─── PASSAGE PROVIDED

Engineering / InfrastructureLong (years)Detectability: Moderate

Fixed-interval offshore pipeline inspections

An operator standardized offshore inspection at a fixed 5-year cadence across a mature pipeline network.

Assumptions have half-lives.

Decision summary

Year
2017
Failure mode
Cadence lock-in: fixed schedules outlived the assumptions that justified them.
Silent failure window
~18 months: the system was drifting into a higher-risk regime, but the next scheduled inspection was still “on plan.”

The original logic

The network’s historic degradation rates were slow, inspection resources were constrained, and a uniform cadence simplified planning, contracting, and regulatory reporting.

Key assumptions

  • Degradation drivers would remain stable (temperature, chemistry, flow regime, CP performance).
    Confidence at decision: High
    Expected lifetime: 3–5 years
  • Inspection technology and coverage would be “good enough” to catch meaningful changes at 5-year intervals.
    Confidence at decision: Medium
    Expected lifetime: 5 years
  • Operational changes (tie-ins, flow changes, inhibition programs) would be documented and reviewed centrally.
    Confidence at decision: Medium
    Expected lifetime: 2–3 years

What changed

Two incremental operational shifts compounded: a change in produced-water handling increased water cut variability, and a third-party tie-in introduced cyclic flow and temperature swings. Local teams adjusted inhibitors, but the changes were not escalated into the inspection plan.

Outcome

A localized internal corrosion cluster developed in a segment that had been low-risk historically, prompting an unplanned shutdown, expedited inspection campaign, and replacement spool installation.

──────

→ TASK STATEMENT: Using the passage above on offshore pipeline inspections, explain in one to three sentences why the operator's original logic favored a fixed 5-year cadence.

─── SUPPLIED INFORMATION

Relaxed surfaces of U3Se3V2O23 (C2)

Miller indices refer to the conventional cell with roughly a = 50.3 Å, b = 5.4 Å, c = 7.0 Å, beta = 89.8°. A slab's termination, or an adsorbate's site, needn't be the most stable one. Unless it was free, the lattice is the bulk crystal's, which may come from another functional.

A (100) slab (46 O, 6 Se, 6 U and 4 V atoms), relaxed in r2SCAN+rVV10 with the first 36 atoms held:
62
Lattice="5.4594 0 0 0 6.9833 0 0 0 39.6892" pbc="T T F"
U 1.014 2.618 12.402
O 2.54 3.03 13.308
O 3.159 5.8 13.311
O 0.429 1.101 14.123
O 5.269 3.871 14.127
U 3.744 4.282 15.032
Se 5.044 0.933 15.52
O 3.753 1.953 15.534
O 4.517 6.378 15.653
O 2.196 4.571 15.811
O 0.592 1.256 16.769
O 4.776 4.014 17.08
O 3.076 0.614 18.221
O 0.812 5.856 18.315
O 1.542 3.298 18.402
Se 0.254 4.321 18.384
U 1.497 0.986 18.899
O 5.392 1.414 19.707
O 4.797 4.156 19.724
O 2.694 2.214 20.587
O 1.778 6.63 20.94
U 4.217 2.651 21.497
O 3.396 4.744 21.904
O 4.223 0.305 21.983
Se 2.929 6.288 22.036
O 0.317 2.993 22.225
O 3.15 2.504 23.472
O 2.244 6.386 23.573
O 4.708 5.653 24.627
O 0.887 2.134 24.799
V 2.414 2.449 24.999
V 3.25 5.917 25.122
O 2.525 4.304 25.45
O 3.225 0.82 25.547
O 3.225 5.998 27.019
O 2.525 2.514 27.117
O 1.821 2.397 7.732
O 2.626 5.995 7.702
O 4.005 3.719 8.707
U 4.11 5.981 8.651
Se 2.853 2.529 8.943
O 3.809 1.167 9.135
O 0.263 6.013 9.357
O 2.131 2.853 10.392
O 3.238 5.613 10.685
O 4.927 2.364 11.61
O 1.744 0.508 11.778
O 0.97 4.94 11.962
Se 2.256 5.958 11.953
V 3.295 0.914 27.45
V 2.365 4.37 27.526
O 0.832 4.689 27.663
O 4.772 1.187 27.881
O 2.353 0.549 29.028
O 3.017 4.244 29.099
O 0.229 3.903 30.258
Se 2.906 0.505 30.633
O 4.127 6.37 30.66
O 3.725 1.91 30.882
U 4.105 4.122 30.992
O 1.675 0.259 31.609
O 2.686 4.322 32.029

A (100) slab (46 O, 6 Se, 6 U and 4 V atoms), relaxed in r2SCAN+rVV10:
62
Lattice="5.4594 0 0 0 6.9833 0 0 0 39.7404" pbc="T T F"
O 2.609 4.353 7.745
O 3.41 0.759 7.786
U 1.132 4.338 8.707
O 1.238 2.083 8.787
Se 2.378 0.878 8.998
O 1.399 6.514 9.167
O 4.986 4.367 9.427
O 3.101 1.154 10.455
O 2.059 4.024 10.72
O 0.302 0.641 11.763
O 3.618 5.795 11.915
O 4.281 3.235 11.998
Se 3.019 4.285 12.024
U 4.189 0.955 12.483
O 2.634 1.368 13.331
O 2.105 4.137 13.363
O 5.409 2.155 14.185
O 4.488 6.575 14.524
U 1.466 2.581 15.11
O 0.63 4.675 15.491
O 1.468 0.235 15.59
Se 0.169 6.222 15.627
O 3.021 2.922 15.852
O 0.378 2.428 17.066
O 4.933 6.312 17.162
O 1.935 5.563 18.209
O 3.572 2.038 18.394
V 5.098 2.364 18.593
V 0.479 5.835 18.707
O 5.205 4.223 19.038
O 0.462 0.738 19.135
O 0.462 5.914 20.605
O 5.205 2.429 20.703
V 0.479 0.817 21.033
V 5.098 4.288 21.147
O 3.572 4.614 21.347
O 1.935 1.089 21.531
O 4.933 0.34 22.578
O 0.378 4.224 22.674
O 3.021 3.73 23.889
Se 0.169 0.43 24.114
O 0.63 1.977 24.249
O 1.468 6.417 24.15
U 1.466 4.071 24.63
O 4.488 0.077 25.216
O 5.409 4.497 25.555
O 2.105 2.515 26.377
O 2.634 5.284 26.41
U 4.189 5.697 27.258
Se 3.019 2.367 27.716
O 4.281 3.417 27.742
O 3.618 0.857 27.825
O 0.302 6.011 27.977
O 2.059 2.628 29.02
O 3.101 5.498 29.285
O 4.986 2.285 30.313
O 1.399 0.138 30.574
Se 2.378 5.774 30.742
U 1.132 2.314 31.033
O 1.238 4.569 30.953
O 2.609 2.299 31.995
O 3.41 5.893 31.955

A (100) slab (92 O, 12 Se, 12 U and 8 V atoms), relaxed in r2SCAN+rVV10 with the first 66 atoms held:
124
Lattice="5.4594 0 0 0 6.9833 0 0 0 64.8218" pbc="T T F"
U 1.497 0.986 18.899
O 5.392 1.414 19.707
O 4.797 4.156 19.724
O 2.694 2.214 20.587
O 1.778 6.63 20.94
U 4.217 2.651 21.497
O 3.396 4.744 21.904
O 4.223 0.305 21.983
Se 2.929 6.288 22.036
O 0.317 2.993 22.225
O 3.15 2.504 23.472
O 2.244 6.386 23.573
O 4.708 5.653 24.627
O 0.887 2.134 24.799
V 2.414 2.449 24.999
V 3.25 5.917 25.122
O 2.525 4.304 25.45
O 3.225 0.82 25.547
O 3.225 5.998 27.019
O 2.525 2.514 27.117
V 3.25 0.9 27.445
V 2.414 4.369 27.568
O 0.887 4.684 27.767
O 4.708 1.164 27.94
O 2.244 0.432 28.993
O 3.15 4.314 29.095
O 0.317 3.824 30.341
Se 2.929 0.53 30.531
O 4.223 6.513 30.584
O 3.396 2.074 30.663
U 4.217 4.167 31.07
O 1.778 0.187 31.627
O 2.694 4.604 31.979
O 4.797 2.661 32.843
O 5.392 5.404 32.859
U 1.497 5.831 33.667
Se 0.254 2.496 34.183
O 1.542 3.52 34.165
O 0.812 0.961 34.252
O 3.076 6.203 34.345
O 4.776 2.804 35.486
O 0.592 5.561 35.798
O 2.196 2.246 36.756
O 4.517 0.44 36.913
O 3.753 4.864 37.032
Se 5.044 5.885 37.047
U 3.744 2.535 37.535
O 5.269 2.947 38.44
O 0.429 5.717 38.443
O 3.159 1.018 39.256
O 2.54 3.788 39.259
U 1.014 4.2 40.164
Se 2.314 0.85 40.653
O 1.023 1.87 40.667
O 1.788 6.295 40.786
O 4.925 4.489 40.943
O 3.321 1.173 41.901
O 2.047 3.931 42.213
O 0.346 0.531 43.354
O 3.542 5.774 43.447
O 4.272 3.215 43.534
Se 2.984 4.238 43.516
U 4.227 0.903 44.032
O 2.662 1.331 44.84
O 2.068 4.074 44.857
O 5.424 2.131 45.72
O 1.866 2.433 7.731
O 2.596 5.996 7.825
U 4.096 6.003 8.747
O 4.033 3.742 8.767
Se 2.865 2.561 8.969
O 3.805 1.195 9.192
O 0.261 6.051 9.42
O 2.106 2.901 10.396
O 3.289 5.636 10.82
O 4.916 2.421 11.606
O 1.727 0.551 11.772
O 0.952 4.982 11.988
Se 2.235 6.009 12.025
U 1.002 2.666 12.403
O 2.523 3.067 13.334
O 3.044 5.89 13.444
O 0.396 1.112 14.11
O 5.232 3.879 14.148
U 3.718 4.276 15.076
Se 5.039 0.934 15.525
O 3.737 1.944 15.558
O 4.535 6.371 15.677
O 2.179 4.551 15.88
O 0.604 1.269 16.761
O 4.787 3.998 17.089
O 3.079 0.612 18.227
O 0.809 5.86 18.313
O 1.555 3.301 18.419
Se 0.263 4.32 18.39
O 4.525 6.534 46.044
U 1.493 2.566 46.624
O 0.674 4.656 47.048
O 1.499 0.218 47.119
Se 0.204 6.201 47.157
O 3.06 2.915 47.338
O 0.431 2.415 48.601
O 4.942 6.311 48.677
O 1.894 5.524 49.825
O 3.582 1.988 49.856
V 5.094 2.344 50.099
V 0.422 5.822 50.256
O 5.109 4.224 50.527
O 0.441 0.709 50.671
O 5.205 2.438 52.159
O 0.281 5.897 52.181
V 0.434 0.803 52.572
V 4.898 4.254 52.618
O 3.347 4.496 52.695
O 1.903 1.019 53.057
O 4.871 0.566 54.12
O 0.013 4.113 54.222
O 2.685 3.821 55.344
Se 5.379 0.442 55.737
O 1.129 6.293 55.733
O 0.738 1.827 56.081
U 1.116 4.05 56.103
O 4.118 0.161 56.664
O 5.168 4.272 57.152

Relaxed structures from a DFT study of an O vacancy near the interface of amorphous HfO2 on amorphous In3GaZn2O8

They can include metastable forms and reference structures, such as a clean host or a free molecule. Learned potentials proposed many of the starting structures, and made any amorphous part.

A reaction's end (Ga10H2Hf40In30O159Zn20, charge +2), relaxed in HSE06:
261
Lattice="11 0 0 0 11 0 0 0 26.6804" pbc="T T T"
O 4.377 5.772 0.341
In 1.737 9.243 0.292
O 5.081 0.003 0.532
O 3.496 8.279 0.732
Ga 0.84 4.071 0.754
O 10.521 5.388 0.916
In 9.65 1.818 0.955
Zn 5.082 1.867 1.098
O 0.426 7.776 1.123
O 7.041 5.3 1.426
Zn 6.92 7.392 1.437
O 7.461 9.665 1.479
O 8.876 7.351 1.575
In 9.64 9.393 1.804
O 0.606 2.588 1.91
O 0.723 10.196 1.932
In 1.899 0.935 1.968
O 1.954 5.053 1.974
In 4.857 9.509 1.974
In 3.677 6.514 2.114
Zn 7.235 0.397 2.315
In 8.907 5.269 2.341
O 3.569 2.147 2.418
Zn 5.944 4.121 2.437
Ga 0.752 6.453 2.406
O 9.259 0.407 2.481
O 6.442 2.267 2.515
O 9.179 3.208 2.76
O 5.394 7.619 2.772
O 3.127 10.4 2.953
Zn 3.032 3.805 3.272
O 2.139 7.337 3.285
O 4.614 5.025 3.453
O 5.785 10.689 3.559
O 10.515 5.948 3.658
In 1.571 9.227 3.746
Zn 4.249 0.862 3.816
Zn 7.785 2.426 3.944
O 10.288 9.091 3.904
In 0.001 3.381 3.977
O 7.914 5.633 4.228
O 0.666 1.304 4.295
In 9.967 0.116 4.516
In 5.777 6.569 4.655
In 9.248 7.381 4.664
O 1.858 3.941 4.778
O 8.027 0.659 4.922
O 7.287 8.077 4.897
In 6.636 9.917 5.322
O 3.485 1.338 5.467
O 7.082 3.083 5.647
O 9.813 3.692 5.635
O 3.861 6.88 5.742
Ga 8.1 4.648 5.827
O 1.878 9.181 5.81
In 1.538 1.248 6.223
In 2.604 5.246 6.198
O 6.321 5.474 6.325
O 4.748 9.698 6.362
O 10.704 0.036 6.526
O 9.9 7.925 6.548
Ga 3.397 8.428 6.599
Zn 5.503 3.58 6.808
Ga 4.256 0.416 6.861
In 7.627 1.418 6.899
Zn 0.314 9.169 6.964
O 7.453 10.363 7.193
O 5.574 1.565 7.377
O 8.796 5.318 7.445
O 3.815 4.192 7.455
O 1.02 5.526 7.46
In 10.564 3.992 7.641
O 2.729 0.358 7.86
O 0.844 2.297 7.915
Ga 9.13 7.062 7.926
O 9.083 2.283 8.032
Zn 6.455 6.021 8.13
O 2.956 8.094 8.416
In 10.316 0.554 8.543
O 7.532 7.572 8.731
O 6.352 4.039 8.764
O 0.521 9.727 8.885
Zn 1.395 6.672 8.981
In 7.027 9.672 9.064
O 10.379 7.003 9.286
Zn 5.42 1.342 9.376
Zn 2.124 2.043 9.354
In 2.644 9.941 9.447
In 4.342 4.457 9.467
O 4.972 10.415 9.564
O 7.287 1.206 9.724
In 8.04 3.29 9.658
O 5.307 6.398 9.731
O 9.055 10.011 9.709
O 10.002 4.23 9.788
O 4.002 2.479 9.907
O 2.687 5.608 10.195
Ga 10.507 8.764 10.257
O 10.392 1.207 10.483
In 3.713 7.355 10.64
O 2.299 0.523 10.717
Ga 9.737 5.891 10.773
O 1.298 7.861 10.763
In 6.938 7.083 11.013
O 7.918 5.273 11.089
O 6.604 9.106 11.133
In 8.527 0.518 11.228
O 1.627 3.013 11.157
O 9.12 7.638 11.316
O 3.509 9.177 11.507
Ga 5.117 10.162 11.523
In 10.597 3.023 11.567
Zn 0.734 0.359 11.784
O 8.49 2.679 11.758
In 3.553 1.939 11.928
O 10.797 9.656 12.036
In 2.044 4.815 12.057
O 5.433 0.91 12.224
O 4.02 4.04 12.203
O 10.773 5.198 12.198
O 5.138 6.811 12.435
Zn 7.691 4.112 12.626
In 1.314 8.329 12.79
O 8.104 10.685 13.045
O 10.832 1.49 13.095
In 9.077 8.748 13.081
Ga 4.871 5.2 13.286
O 2.175 6.452 13.443
O 2.607 1.005 13.545
O 5.158 9.896 13.652
O 1.213 3.911 13.943
O 6.424 4.394 13.888
O 7.557 7.638 13.881
O 10.629 7.572 13.923
Zn 5.706 8.065 13.872
Hf 6.334 0.433 14.21
Hf 0.137 5.662 14.285
Zn 3.348 10.382 14.327
Zn 9.744 0.678 14.575
Hf 1.181 2.014 14.648
O 2.229 8.778 14.665
O 4.195 5.306 15.025
O 5.191 1.956 15.082
O 9.365 5.168 15.103
O 8.049 0.482 15.377
Zn 7.91 6.574 15.388
Hf 3.053 7.01 15.411
O 0.466 10.979 15.37
O 10.355 2.41 15.503
O 4.848 7.972 15.644
Hf 5.711 3.924 15.816
O 1.272 6.07 15.976
O 2.416 2.366 16.227
O 5.854 10.78 16.181
O 3.12 10.729 16.281
O 7.402 2.823 16.392
Hf 9.243 3.663 16.518
O 6.71 5.508 16.493
Hf 1.342 9.82 16.671
Hf 4.313 1.216 16.859
H 9.968 6.571 16.976
O 7.675 7.941 16.966
Hf 5.808 8.92 17.166
Hf 7.735 0.887 17.306
O 2.573 7.85 17.341
O 4.578 3.415 17.37
O 10.878 8.398 17.405
H 9.723 6.055 17.496
O 0.117 4.102 17.556
O 9.445 10.727 17.678
Hf 2.005 3.329 17.908
Hf 0.879 6.633 17.923
O 8.692 4.776 18.137
O 9.225 2.134 18.192
O 5.915 1.276 18.323
Hf 9.031 8.828 18.317
Hf 7.042 6.047 18.415
O 5.363 7.419 18.47
O 4.52 9.893 18.515
O 7.213 10.016 18.489
O 1.27 10.754 18.463
O 3.333 1.871 18.677
O 2.217 5.169 18.783
O 0.871 2.193 19.141
Hf 10.473 0.594 19.237
Hf 10.092 3.725 19.448
O 5.989 4.785 19.363
Hf 5.212 2.987 19.486
O 8.376 7.228 19.491
Hf 3.687 8.176 19.46
O 10.736 5.895 19.555
O 1.541 7.696 19.732
O 10.047 9.492 19.964
Hf 5.894 10.716 20.028
Hf 2.481 0.702 20.122
O 6.815 2.421 20.51
O 4.504 1.044 20.73
O 9.815 1.986 20.682
O 8.688 4.541 20.671
Hf 1.563 5.752 20.748
O 3.643 6.577 20.718
O 2.696 9.73 20.736
O 5.062 9.051 20.918
O 0.609 0.206 21.01
O 0.473 4.01 21.076
O 4.283 3.697 21.176
Hf 9.318 6.36 21.163
Hf 0.695 9.098 21.22
O 7.339 10.618 21.353
O 2.283 1.937 21.745
O 0.145 6.992 21.892
Hf 7.515 3.479 21.981
Hf 0.286 2.142 22.116
O 8.057 7.615 22.104
Hf 4.43 5.497 22.287
O 6.44 5.201 22.397
O 2.283 5.632 22.612
Hf 3.906 9.146 22.637
Hf 4.155 2.154 22.682
Hf 8.214 9.53 22.674
O 1.972 8.578 22.831
O 10.235 9.406 22.79
O 4.213 0.043 23.131
O 8.896 5.36 23.053
O 6.216 2.358 23.238
O 8.934 2.614 23.253
O 4.814 7.383 23.287
O 0.594 0.683 23.728
O 4.067 4.043 23.669
O 0.448 3.254 23.831
Hf 7.295 6.584 23.814
Hf 1.376 6.893 23.883
O 8.635 10.916 24.241
O 7.298 8.644 24.273
O 3.219 1.821 24.576
Hf 9.74 4.222 24.555
Hf 7.553 1.699 24.664
Hf 10.523 10.249 24.708
O 6.152 0.2 24.939
O 10.956 5.917 24.919
O 3.769 9.204 24.856
O 5.78 5.812 25.002
O 2.831 6.324 25.089
Hf 4.145 0.12 25.284
Hf 1.186 1.9 25.274
O 0.612 8.515 25.254
O 8.043 3.514 25.448
O 8.45 6.232 25.473
Hf 3.862 4.341 25.634
Hf 4.524 7.399 25.612
Hf 7.311 9.904 26.093
O 10.871 0.56 26.205
O 10.599 3.118 26.206
O 9.314 9.15 26.217
O 2.171 3.514 26.284
Zn 6.774 4.678 26.306
O 5.282 3.186 26.41
Hf 10.043 7.114 26.376
O 2.401 0.29 26.526
O 7.973 0.97 26.618
O 6.071 8.306 26.573
Relaxed structures from a DFT study of BF3 adsorbed on Mo(110)

They can include metastable forms and reference structures, such as a clean host or a free molecule. Learned potentials proposed many of the starting structures, and made any amorphous part.

A slab (BF3Mo64), relaxed in rev-vdW-DF2 with the first 32 atoms held:
68
Lattice="10.9074 0 0 -3.6358 10.2836 0 0 0 25" pbc="T T F"
Mo 0 0 6
Mo 2.727 0 6
Mo 5.454 0 6
Mo 8.181 0 6
Mo -0.909 2.571 6
Mo 1.818 2.571 6
Mo 4.545 2.571 6
Mo 7.272 2.571 6
Mo -1.818 5.142 6
Mo 0.909 5.142 6
Mo 3.636 5.142 6
Mo 6.363 5.142 6
Mo -2.727 7.713 6
Mo 0 7.713 6
Mo 2.727 7.713 6
Mo 5.454 7.713 6
Mo 0.909 1.285 8.226
Mo 3.636 1.285 8.226
Mo 6.363 1.285 8.226
Mo 9.089 1.285 8.226
Mo 0 3.856 8.226
Mo 2.727 3.856 8.226
Mo 5.454 3.856 8.226
Mo 8.181 3.856 8.226
Mo -0.909 6.427 8.226
Mo 1.818 6.427 8.226
Mo 4.545 6.427 8.226
Mo 7.272 6.427 8.226
Mo -1.818 8.998 8.226
Mo 0.909 8.998 8.226
Mo 3.636 8.998 8.226
Mo 6.363 8.998 8.226
Mo 0 0 10.459
Mo 5.454 0 10.468
Mo 8.18 -0.001 10.461
Mo 1.818 2.571 10.456
Mo 4.547 2.574 10.466
Mo 7.276 2.569 10.463
Mo 9.991 2.573 10.468
Mo 0.904 5.148 10.468
Mo 3.636 5.142 10.459
Mo 6.371 5.138 10.471
Mo 9.085 5.145 10.477
Mo -2.721 7.706 10.471
Mo 0.004 7.709 10.463
Mo 2.727 7.713 10.461
Mo 5.454 7.713 10.458
Mo -0.911 10.281 10.466
Mo 0.916 1.28 12.604
Mo 3.634 1.287 12.598
Mo 6.367 1.278 12.598
Mo 9.089 1.275 12.589
Mo 0.044 3.825 12.565
Mo 2.734 3.851 12.604
Mo 5.434 3.852 12.585
Mo 1.828 6.431 12.589
Mo 4.531 6.426 12.583
Mo 7.268 6.43 12.615
Mo -1.82 9.018 12.585
Mo 0.918 8.997 12.598
Mo 3.635 8.999 12.598
Mo 6.359 9.012 12.583
Mo 8.186 3.84 12.666
Mo -0.891 6.429 12.666
B 8.484 5.571 14.582
F 8.394 4.206 14.973
F -1.167 6.11 14.974
F 7.422 6.321 15.096

A slab (BF3Mo64), relaxed in rev-vdW-DF2 with the first 32 atoms held:
68
Lattice="10.9074 0 0 -3.6358 10.2836 0 0 0 25" pbc="T T F"
Mo 0 0 6
Mo 2.727 0 6
Mo 5.454 0 6
Mo 8.181 0 6
Mo -0.909 2.571 6
Mo 1.818 2.571 6
Mo 4.545 2.571 6
Mo 7.272 2.571 6
Mo -1.818 5.142 6
Mo 0.909 5.142 6
Mo 3.636 5.142 6
Mo 6.363 5.142 6
Mo -2.727 7.713 6
Mo 0 7.713 6
Mo 2.727 7.713 6
Mo 5.454 7.713 6
Mo 0.909 1.285 8.226
Mo 3.636 1.285 8.226
Mo 6.363 1.285 8.226
Mo 9.089 1.285 8.226
Mo 0 3.856 8.226
Mo 2.727 3.856 8.226
Mo 5.454 3.856 8.226
Mo 8.181 3.856 8.226
Mo -0.909 6.427 8.226
Mo 1.818 6.427 8.226
Mo 4.545 6.427 8.226
Mo 7.272 6.427 8.226
Mo -1.818 8.998 8.226
Mo 0.909 8.998 8.226
Mo 3.636 8.998 8.226
Mo 6.363 8.998 8.226
Mo 0 0 10.463
Mo 2.728 0.001 10.465
Mo 5.453 0 10.467
Mo 8.181 0 10.464
Mo -0.909 2.571 10.462
Mo 1.817 2.572 10.462
Mo 4.544 2.57 10.465
Mo 7.272 2.57 10.463
Mo -1.818 5.142 10.464
Mo 0.908 5.142 10.462
Mo 3.636 5.142 10.463
Mo 6.362 5.141 10.464
Mo -2.726 7.713 10.464
Mo 0.001 7.713 10.463
Mo 2.727 7.713 10.464
Mo 5.454 7.712 10.462
Mo 0.905 1.286 12.595
Mo 3.636 1.286 12.6
Mo 6.364 1.286 12.605
Mo 9.091 1.286 12.596
Mo 0 3.856 12.598
Mo 2.725 3.86 12.595
Mo 5.452 3.859 12.597
Mo 8.181 3.855 12.597
Mo -0.908 6.427 12.597
Mo 1.818 6.426 12.596
Mo 4.546 6.426 12.599
Mo 7.271 6.428 12.598
Mo -1.821 8.999 12.597
Mo 0.909 8.996 12.605
Mo 3.642 8.994 12.592
Mo 6.364 8.997 12.599
B 4.907 0.383 15.757
F 6.112 0.94 15.827
F 3.822 1.151 15.796
F 1.146 9.346 15.825

A slab (BF3Mo64), relaxed in rev-vdW-DF2 with the first 32 atoms held:
68
Lattice="10.9074 0 0 -3.6358 10.2836 0 0 0 25" pbc="T T F"
Mo 0 0 6
Mo 2.727 0 6
Mo 5.454 0 6
Mo 8.181 0 6
Mo -0.909 2.571 6
Mo 1.818 2.571 6
Mo 4.545 2.571 6
Mo 7.272 2.571 6
Mo -1.818 5.142 6
Mo 0.909 5.142 6
Mo 3.636 5.142 6
Mo 6.363 5.142 6
Mo -2.727 7.713 6
Mo 0 7.713 6
Mo 2.727 7.713 6
Mo 5.454 7.713 6
Mo 0.909 1.285 8.226
Mo 3.636 1.285 8.226
Mo 6.363 1.285 8.226
Mo 9.089 1.285 8.226
Mo 0 3.856 8.226
Mo 2.727 3.856 8.226
Mo 5.454 3.856 8.226
Mo 8.181 3.856 8.226
Mo -0.909 6.427 8.226
Mo 1.818 6.427 8.226
Mo 4.545 6.427 8.226
Mo 7.272 6.427 8.226
Mo -1.818 8.998 8.226
Mo 0.909 8.998 8.226
Mo 3.636 8.998 8.226
Mo 6.363 8.998 8.226
Mo 0.001 -0.001 10.463
Mo 2.727 0 10.462
Mo 5.452 0.001 10.462
Mo 8.18 -0.001 10.465
Mo -0.909 2.57 10.464
Mo 1.818 2.571 10.464
Mo 4.544 2.571 10.462
Mo 7.272 2.571 10.463
Mo -1.817 5.141 10.462
Mo 0.909 5.142 10.464
Mo 3.637 5.141 10.463
Mo 6.363 5.142 10.464
Mo -2.727 7.713 10.464
Mo 0 7.713 10.463
Mo 2.728 7.713 10.465
Mo 5.453 7.713 10.467
Mo 0.91 1.284 12.597
Mo 3.636 1.285 12.598
Mo 6.361 1.289 12.595
Mo 9.088 1.288 12.597
Mo -0.001 3.857 12.598
Mo 2.728 3.856 12.597
Mo 5.454 3.855 12.596
Mo 8.182 3.855 12.599
Mo -0.907 6.426 12.599
Mo 1.815 6.428 12.597
Mo 4.545 6.426 12.605
Mo 7.278 6.423 12.591
Mo -1.817 8.998 12.596
Mo 0.905 8.999 12.595
Mo 3.636 8.998 12.6
Mo 6.364 8.999 12.605
F 4.785 6.776 15.819
B 4.91 8.097 15.751
F 6.114 8.654 15.819
F 3.825 8.865 15.794

A slab (BF3Mo64), relaxed in rev-vdW-DF2 with the first 32 atoms held:
68
Lattice="10.9074 0 0 -3.6358 10.2836 0 0 0 25" pbc="T T F"
Mo 0 0 6
Mo 2.727 0 6
Mo 5.454 0 6
Mo 8.181 0 6
Mo -0.909 2.571 6
Mo 1.818 2.571 6
Mo 4.545 2.571 6
Mo 7.272 2.571 6
Mo -1.818 5.142 6
Mo 0.909 5.142 6
Mo 3.636 5.142 6
Mo 6.363 5.142 6
Mo -2.727 7.713 6
Mo 0 7.713 6
Mo 2.727 7.713 6
Mo 5.454 7.713 6
Mo 0.909 1.285 8.226
Mo 3.636 1.285 8.226
Mo 6.363 1.285 8.226
Mo 9.089 1.285 8.226
Mo 0 3.856 8.226
Mo 2.727 3.856 8.226
Mo 5.454 3.856 8.226
Mo 8.181 3.856 8.226
Mo -0.909 6.427 8.226
Mo 1.818 6.427 8.226
Mo 4.545 6.427 8.226
Mo 7.272 6.427 8.226
Mo -1.818 8.998 8.226
Mo 0.909 8.998 8.226
Mo 3.636 8.998 8.226
Mo 6.363 8.998 8.226
Mo 0 0 10.463
Mo 2.727 0 10.462
Mo 5.454 0 10.464
Mo 8.181 0.001 10.464
Mo -0.909 2.572 10.465
Mo 1.819 2.57 10.462
Mo 4.545 2.571 10.462
Mo 7.271 2.572 10.463
Mo -1.818 5.142 10.467
Mo 0.908 5.141 10.465
Mo 3.636 5.142 10.463
Mo 6.363 5.142 10.464
Mo -2.727 7.713 10.464
Mo -0.001 7.713 10.463
Mo 2.727 7.712 10.464
Mo 5.453 7.713 10.462
Mo 0.911 1.282 12.595
Mo 3.636 1.285 12.599
Mo 6.362 1.287 12.597
Mo 9.091 1.283 12.597
Mo 0 3.856 12.599
Mo 2.731 3.856 12.595
Mo 5.452 3.856 12.596
Mo 8.179 3.855 12.605
Mo -0.909 6.429 12.605
Mo 1.821 6.427 12.597
Mo 4.543 6.428 12.599
Mo 7.265 6.432 12.591
Mo -1.818 8.999 12.596
Mo 0.908 8.998 12.597
Mo 3.636 8.998 12.598
Mo 6.361 8.999 12.599
F -0.187 3.994 15.803
F 8.43 4.196 15.823
B -1.274 4.757 15.759
F -1.155 6.079 15.826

──────

→ TASK RESPONSE: The network's historic degradation rates were slow and inspection resources were constrained. A uniform cadence also simplified planning, contracting, and regulatory reporting.